The House Oversight Committee on Tuesday called on the Department of Justice to investigate the Biden White House’s use of the autopen, concluding that many of the orders signed via the autopen are invalid.

“The Biden Autopen Presidency will go down as one of the biggest political scandals in U.S. history. As Americans saw President Biden’s decline with their own eyes, Biden’s inner circle sought to deceive the public, cover-up his decline, and took unauthorized executive actions with the autopen that are now invalid,” House Oversight Chairman James Comer said in a statement after the committee released its final report on its investigation into the Biden-Harris regime’s use of the autopen,

“Executive actions performed by Biden White House staff and signed by autopen are null and void,” Comer said. “We are calling on the U.S. Department of Justice to conduct a thorough review of these executive actions and scrutinize key Biden aides who took the Fifth to hide their participation in the cover-up. We have provided Americans with transparency about the Biden Autopen Presidency, and now there must be accountability.”

In response to the committee’s findings, Attorney General Pam Bondi said in a post to X: “My team has already initiated a review of the Biden administration’s reported use of autopen for pardons.”

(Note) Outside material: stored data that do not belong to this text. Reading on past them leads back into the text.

A (100) slab of PtCo4 [I4/m] was studied in r²SCAN+rVV10, where its surface energy equals 2.7 J/m².
Within r²SCAN, a (001) slab of BiNi2Gd5 [I4/mcm] (remark: on the Gd side of (001), next to Gd) is found to have an energy of H2's fragments side by side in r2SCAN of -1.61 eV.
Within r²SCAN+rVV10, YbNaSe2 [R-3m] is found to have a bulk modulus of 43 GPa.
Within r²SCAN, Ga2Co5Fe [P4/mmm] is found to have a largest atomic moment of 3.05 μB, a magnetisation of 1.37 T, a size of the spin polarisation at Fermi level of 9 % and a lead of parallel spins over the best other order of 96 meV per magnetic atom.
Within r²SCAN, koutekite (Cu5As2) is found to have a volume of 13 Å³ per atom. Experiment gives it a volume of 13.57 Å³/atom (diffraction).
Within HSE, Ag2BaSiS4 [I222] is found to have a theoretical least direct gap of 2.28 eV and a theoretical band gap with spin-orbit coupling of 1.95 eV. Experiment gives Ag2BaSiS4 (I-42m) a smallest direct gap of 2.7 eV (powder, diffuse reflectance) and a band gap of 2.2 eV (powder, diffuse reflectance).
A (010) slab of Al2ZnGeN4 [Pmn21] was studied in RPBE, where its adsorption energy of H by RPBE equals -1.50 eV.
Within r²SCAN, Br at an interstitial site in GaZr3O [Cmcm] (remark: with the framework broken) is found to have a binding energy of one added Br atom of -3.82 eV.
Within r²SCAN+U, the (011) surface of Cr3(PO4)2 [P21/c] is found to have an ionization potential of 4.6 eV.
Within r²SCAN+rVV10, ordered Mg0.2Cd0.8O [P3m1] is found to have a formation energy of -1.5 eV per atom.
Within r²SCAN, Pd3Ag5 [Cmmm] is found to have a formation energy of -0.1 eV per atom.
A (0001) slab of CaSb4Te7 [P-3m1] was studied in r²SCAN+rVV10, where its surface energy equals 0.2 J/m².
DFT results

We ran r²SCAN+D3(BJ) on a free-standing 2D crystal of GeS2Se2Sn (No. 6) (2-layer stack) and found that its average distance from each atom to its closest neighbor is 2.510 Å, its vertical distance between the top and bottom atoms is 9.048 Å and its average interlayer distance d is 6.056 Å. We ran DFT-PBEsol on a (10-10) slab of Al3Pt2 (No. 164) (7.3 Å thick layer) and found that its average distance from each atom to its closest neighbor is 2.464 Å, its geometric slab thickness excluding atomic radii is 5.815 Å and its smallest interatomic separation is 2.424 Å.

Simulation summary

[DFT (r2SCAN)] underdense amorphous InGaZnO4 of density 5.53 g/cm³, O atom (bonded to 2 In and 1 Ga at 1.83 to 2.23 Å), undefected host, quenched structure no. 5 (remark: such values missed their lab check; a learned potential made the glass): ¹⁷O NMR quadrupolar coupling parameter C_Q = 5.70 MHz, electric-field-gradient (EFG) asymmetry η = 0.64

Simulation summary

Within DFT-r2SCAN, Nb3Au2 on AlGaSb2(001) is found to have an interface energy of 0.80 J/m². Within DFT-r2SCAN, α-Ga2O3(0001) with a GdB2 overlayer is found to have an interface energy of -3.29 J/m². Within DFT-r2SCAN, CoSi on Cd2SeTe(001) is found to have an interface energy of 1.90 J/m². 4H-SiC(0001) with a VP overlayer was studied in DFT-r2SCAN, where its interface energy equals 1.27 J/m².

Calculated properties

Ta3SbSe3 (P63/m) by r²SCAN+rVV10 => computed E$_{gap}$ 0.00 eV
triclinic Cd$_{14}$O$_{25}$B$_8$ (P1, no. 1) by DFT (r2SCAN) => mass density 5.86 g/cm³, energy above the lowest-energy combination of other phases 40 meV atom⁻¹, atomisation energy per atom 4.70 eV/atom
rhombohedral Zn$_3$Ge$_5$Re$_4$O$_6$N$_{10}$ (R3m, no. 160) by DFT (r2SCAN) => modulus of rigidity 113 GPa, E-modulus 294 GPa
tetragonal NbLi$_3$S$_4$ (I4$_1$/amd, no. 141) by r²SCAN+rVV10 => mass density 2.98 g/cm³, energy above the lowest-energy combination of other phases -21 meV atom⁻¹, atomisation energy per atom 4.35 eV/atom; vs experimental value: NbLi3S4 (rock salt): density = 2.92 g/cm³ (powder, mechanochemically prepared, may contain amorphous phase, gas pycnometry)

Comer and his Oversight Committee conducted 14 depositions and transcribed interviews with senior Biden White House staff—including two chiefs of staff, his personal physician, and senior advisors. Biden’s personal physician and first lady Jill Biden’s chief of staff each invoked their Fifth Amendment right against self-incrimination under questioning by the GOP-led House Oversight Committee.

“The Biden Autopen Presidency will go down as one of the biggest political scandals in U.S. history,” Comer said, adding that Americans witnessed Biden’s decline “with their own eyes” and that Biden’s inner circle “sought to deceive the public, cover up his decline, and took unauthorized executive actions with the autopen that are now invalid.”

Comer, Kentucky Republican, said he came to suspect that what he and his colleagues had uncovered could be used as evidence to overturn some of the executive actions signed via the autopen because senior staff failed to prove Biden knew what he was signing.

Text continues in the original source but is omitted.